→ **Text block**:
==========
3

I am aware of the following solutions:

  1. The wikipedia infobox can be returned as HTML or in the "wikitext" model. However, in both cases, I'd need to parse the data after, which is highly error-prone.
  2. Use DBpedia or Wikidata. Unfortunately, these services do not have all the data that I would like to use.

Is there a way to get the infobox information as json or in some other structured format? Alternatively, are there any ruby gems that parse the 'wikitext' model data converting it into a structured format? If not, where can I find the documentation on infobox formatting to do it myself?

svick
  • 236,525
  • 50
  • 385
  • 514
T. M.
  • 58
  • 1
  • 6
  • 1
    Possible duplicate of [How to extract information from a Wikipedia infobox?](http://stackoverflow.com/questions/33862336/how-to-extract-information-from-a-wikipedia-infobox) – Tgr Apr 13 '17 at 09:16

1 Answers1

0

Wikipedia doesn't provide any structured information about infoboxes - the only way is parsing the wikitext yourself, or using services that do that for you, such as DBpedia.

Each template should have a template documentation, you can find that at a wikipage called Template:<name of the template>. For instance, docs of "Infobox officeholder" can be found at https://en.wikipedia.org/wiki/Template:Infobox_officeholder. You can view the name of the infobox/template by viewing the source code, and then looking for the string directly following {{ ({{Infobox officeholder is the begining of infobox officeholder usage).

https://github.com/earwig/mwparserfromhell is an excellent parser for Python, sadly, I'm not aware of any ruby gems for this task.

Martin Urbanec
  • 426
  • 4
  • 11
==========
→ **Task statement**:
Check these three statements against the forum thread on Wikipedia infobox data. For each one, answer yes if it agrees with the thread or no if it does not, and quote the thread's deciding words exactly.
1. DBpedia and Wikidata hold all the data that the person asking wants to use.
2. Each template should have documentation on a wikipage called Template: followed by the template's name.
3. The person answering knows of a ruby gem for parsing wikitext.

→ **Input data**:
==========
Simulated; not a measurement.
{"series": "Ir(cyclo[CCHCHCHCH])(CO)2*, on the clean faces of conductors", "what_changes": "the face", "about": "These values are gathered from the members' own records, and the series may have further members that aren't given here. A pair of members is compared in the methods that have both. The methods disagree on it if two put it in opposite orders, each by more than any stated margin, and it's otherwise too close to tell if one is within that margin. Signs are counted likewise. A percentage is null where the mean size is within the margin. Agreement between methods doesn't show that they're right.", "quantities": [{"quantity": "the energy of Ir(solid) + 7 CH4(g) + 2 H2O(g) → Ir(cyclo[CCHCHCHCH])(CO)2* + 14 H2(g), in eV", "methods_and_checks": ["Plane-wave PAW DFT. rev-vdW-DF2 made the structures and vibrations, from starts that learned potentials proposed, and r²SCAN+rVV10, optB88-vdW and RPBE are single points on those structures. optB88-vdW is close kin to rev-vdW-DF2, so their agreement shows little, and RPBE has no dispersion, so it binds large fragments too weakly. A star marks what is adsorbed. Each fragment is alone in its cell on a clean face, where a film that grows is crowded and rough. Energies are electronic, with no zero-point energy unless they say so. Against 9 binding energies of H, O and small molecules on Ru, Rh and Ir, derived from measurements, the mean absolute error was 0.33 eV (29% of the mean size) in rev-vdW-DF2, 0.49 (43%) in r²SCAN+rVV10, 0.33 (29%) in optB88-vdW and 0.29 (25%) in RPBE. In rev-vdW-DF2, all of them were too strong. RPBE's error is mostly that of NH₃ and two alkanes, which it binds too weakly or not at all. In rev-vdW-DF2, 7 differences between them of over 0.2 eV (0.61 on average) were 25% off, and 100% had the right sign. So rev-vdW-DF2 missed our pass mark (0.2 eV and 25%, with differences under 50% off and 85% right in sign). Trends between faces are barely tested. No measured case had a halogen, a precursor or a large ligand, or was on Mo or a compound. In all 26 whole reactions that were checked against tabulated enthalpies (of metal halides, carbonyls and RuO₄), all four methods put the way from the gaseous precursor to the film too far uphill, by a mean 1.6 to 1.9 eV a molecule (47% to 57% of the mean size). Their spread doesn't show this error, and how it's shared among the steps is unknown."], "members": [{"member": "Ir(111)", "rev-vdW-DF2": 6.94, "r²SCAN+rVV10": 7.72, "optB88-vdW": 6.86, "RPBE": 9.4}, {"member": "Ir(211)", "rev-vdW-DF2": 5.45, "r²SCAN+rVV10": 6.13, "optB88-vdW": 5.46, "RPBE": 7.9}, {"member": "IrAl(110)", "rev-vdW-DF2": 7.82, "r²SCAN+rVV10": 8.82, "optB88-vdW": 7.72, "RPBE": 9.95}, {"member": "IrSi(011)", "rev-vdW-DF2": 7.96, "r²SCAN+rVV10": 8.82, "optB88-vdW": 7.96, "RPBE": 10.09}], "agreement": {"margin": 0.05, "all methods but RPBE": {"on_each_member's_sign": {"agree": 4, "disagree": 0}, "on_each_pair's_order": {"agree": 5, "disagree": 0, "too_close_to_tell": 1}}, "all methods": {"on_each_member's_sign": {"agree": 4, "disagree": 0}, "on_each_pair's_order": {"agree": 5, "disagree": 0, "too_close_to_tell": 1}}, "r²SCAN+rVV10 against rev-vdW-DF2": {"on_each_member's_sign": {"agree": 4, "disagree": 0}, "on_each_pair's_order": {"agree": 5, "disagree": 0, "too_close_to_tell": 1}, "mean_difference": 0.83, "mean_absolute_difference_as_percent_of_the_mean_size": 11.8, "mean_absolute_difference_in_changes_between_members_as_percent_of_their_mean_size": 12.4}, "optB88-vdW against rev-vdW-DF2": {"on_each_member's_sign": {"agree": 4, "disagree": 0}, "on_each_pair's_order": {"agree": 6, "disagree": 0}, "mean_difference": -0.0425, "mean_absolute_difference_as_percent_of_the_mean_size": 0.7, "mean_absolute_difference_in_changes_between_members_as_percent_of_their_mean_size": 4.9}, "RPBE against rev-vdW-DF2": {"on_each_member's_sign": {"agree": 4, "disagree": 0}, "on_each_pair's_order": {"agree": 6, "disagree": 0}, "mean_difference": 2.29, "mean_absolute_difference_as_percent_of_the_mean_size": 32.6, "mean_absolute_difference_in_changes_between_members_as_percent_of_their_mean_size": 15.6}}}]}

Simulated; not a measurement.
{"formula": "YbRe2O8", "space_group": "P-3m1", "property": "refractive index and optical absorption", "method": {"name": "r²SCAN+rVV10 by independent particles, moved to HSE06's gap, without excitons, local fields, phonons or spin–orbit coupling", "program": "dft", "known_error": "We have no test on compounds of ytterbium, and in our tests on 54 other crystals with direct gaps over 1.2 eV, it missed the refractive index measured below the gap by 3% on average."}, "notes": ["The onsets share the error of HSE06's gap. In our tests on two compounds of divalent ytterbium, HSE06's gap without spin–orbit coupling was 0.3 and 0.85 eV narrower than the measured one.", "HSE06 puts ytterbium's filled 4f levels too high, so a gap that starts from them is too narrow, and far too narrow with the coupling.", "The remaining notes are on the crystal's structure and ground state.", "r²SCAN binds trivalent Yb too weakly, by about 0.6 eV for each Yb atom beyond its usual error, and divalent YbCl₂ by 0.4, in our tests against measurement.", "r²SCAN puts ytterbium's filled 4f states too high, so the real gap may be much wider than r²SCAN's.", "With spin–orbit coupling a gap in r²SCAN+rVV10 is usually too narrow, so it needn't be nearer the real one than the gap without."], "caution": "Some of these results are doubtful; see the notes after them.", "values": {"refractive_index_at_long_wavelengths": 2.69, "electronic_permittivity": 7.26, "refractive_index_at_589_nm": 0.62, "refractive_index_at_589_nm_by_polarisation": {"across c": 0.24, "along c": 1.49}, "birefringence_at_long_wavelengths": 0.43, "birefringence_at_589_nm": 1.246, "abbe_number": null, "onset_of_direct_absorption_at_1_per_μm_eV": 1.1, "onset_above_band_gap_eV": 0.03, "onset_of_direct_absorption_at_10_per_μm_eV": 1.25, "direct_absorption_at_589_nm_per_μm": 37, "efficiency_of_an_ideal_solar_cell_0.5_μm_thick_by_direct_absorption_percent": 26.2}, "structure": {"cell": {"a": 6.244, "c": 4.91}, "sites": [["Yb", "1a", 0, 0, 0], ["Re", "2d", "1/3", "2/3", 0.3462], ["O", "2d", "1/3", "2/3", 0.695], ["O", "6i", 0.1795, 0.8205, 0.2403]], "relaxed_in": "r²SCAN+rVV10", "starting_structure": "a calculated one from the Open Quantum Materials Database"}, "ground_state": {"method": "r²SCAN+rVV10", "program": "dft", "energy_above_hull_meV_per_atom": 16, "magnetic_order": "none"}, "notes_on_the_results": {"notes": ["The shift to HSE06's gap, of 0.82 eV, is probably set by d or f levels. It would then be false for the other transitions, and this spectrum far from the real one.", "Every transition is moved up by 0.82 eV, which makes the least direct gap 1.10 eV, as in HSE06. The band gap in HSE06 is 1.07 eV, and without phonons nothing is absorbed between the two.", "The transition across r²SCAN+rVV10's least direct gap, at A, is weak: its Kane energy 2|p|²/m is 0.05 eV, as a mean over polarisations (0.08 across c and 0.00 along c). That is summed over the 2 transitions within about 0.03 eV of the lowest. No transition at that point up to 3.0 eV higher has a mean Kane energy of 1 eV.", "The polarisations' onsets lie close together: their spread, from where one reaches 1 per μm to where all do, is 0.04 eV.", "Up to 8 eV, the mean ε₂, smoothed by 0.1 eV, has 5 peaks, of which the lowest in energy and the most prominent are 12 at 1.5 eV, 2.4 at 3.2 eV, 9.2 at 6.1 eV and 3.8 at 7.4 eV.", "Light of 589 nm lies above the direct gap, so the index there is the real part of a complex one, which we haven't tested and which can change fast with the wavelength. The mean index doesn't rise from 656 nm to 486, where it is 2.42 and 1.62, so it has no Abbe number.", "Sunlight (AM1.5G) offers 44.9 mA/cm² above the band gap of 1.07 eV, of which a film 500 nm thick on a mirror, with no reflection at its front, absorbs 36.8. With only the radiative loss of a perfect absorber with that gap, a film's efficiency would be 26.2%. That is as uncertain as the absorption near the edge.", "The shift exceeds the gap that it corrects, so the strength of the absorption near the edge is uncertain. Local fields would lower the index and the absorption most for light polarised perpendicular to its layers. In our tests on four layered semiconductors, that index less the one within the layers was 0.2 to 0.6 too high, so a large birefringence may be half the real one, and a small one many times too small or of the wrong sign. If p, d or f levels of Re form a band edge, spin–orbit coupling mixes them, which can brighten a weak or forbidden transition, though not one that parity forbids. r²SCAN+rVV10 misplaces the f levels of Yb, so the transitions from or to them are unreliable.", "Spin–orbit coupling, which is left out, narrows the least direct gap by 0.51 eV, and may move the onsets by as much. A solar cell's efficiency could be far from this one.", "The remaining notes are on the crystal's structure and ground state.", "The crystal's relaxation began in space group P-3 with 11 atoms in the primitive cell, and ended within 0.03 Å of the higher symmetry of space group P-3m1.", "Spin–orbit coupling takes the ground state's density of states at the Fermi level from 0.00 to 2.56 per eV per atom."]}, "run_times": {"this_property": ["HSE06 single point with band energies (11 atoms, 150 k-points, bands at 6 k-points): 1.9 min on 16 vCPUs (AMD EPYC).", "r²SCAN+rVV10 single point with independent-particle optics (11 atoms, 243 k-points, 102 bands, k·p interpolation between the k-points): 33 s on 4 vCPUs (AMD EPYC).", "r²SCAN+rVV10 single point with independent-particle optics (11 atoms, 243 k-points, 1 k-point for the optics, 29 empty bands): 24 s on 4 vCPUs (AMD EPYC).", "Together these used 33 vCPU-minutes."]}}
==========
→ **Response box**:
1. No: "Unfortunately, these services do not have all the data that I would like to use."
2. Yes: "Each template should have a template documentation, you can find that at a wikipage called Template:<name of the template>."
3. No: "I'm not aware of any ruby gems for this task."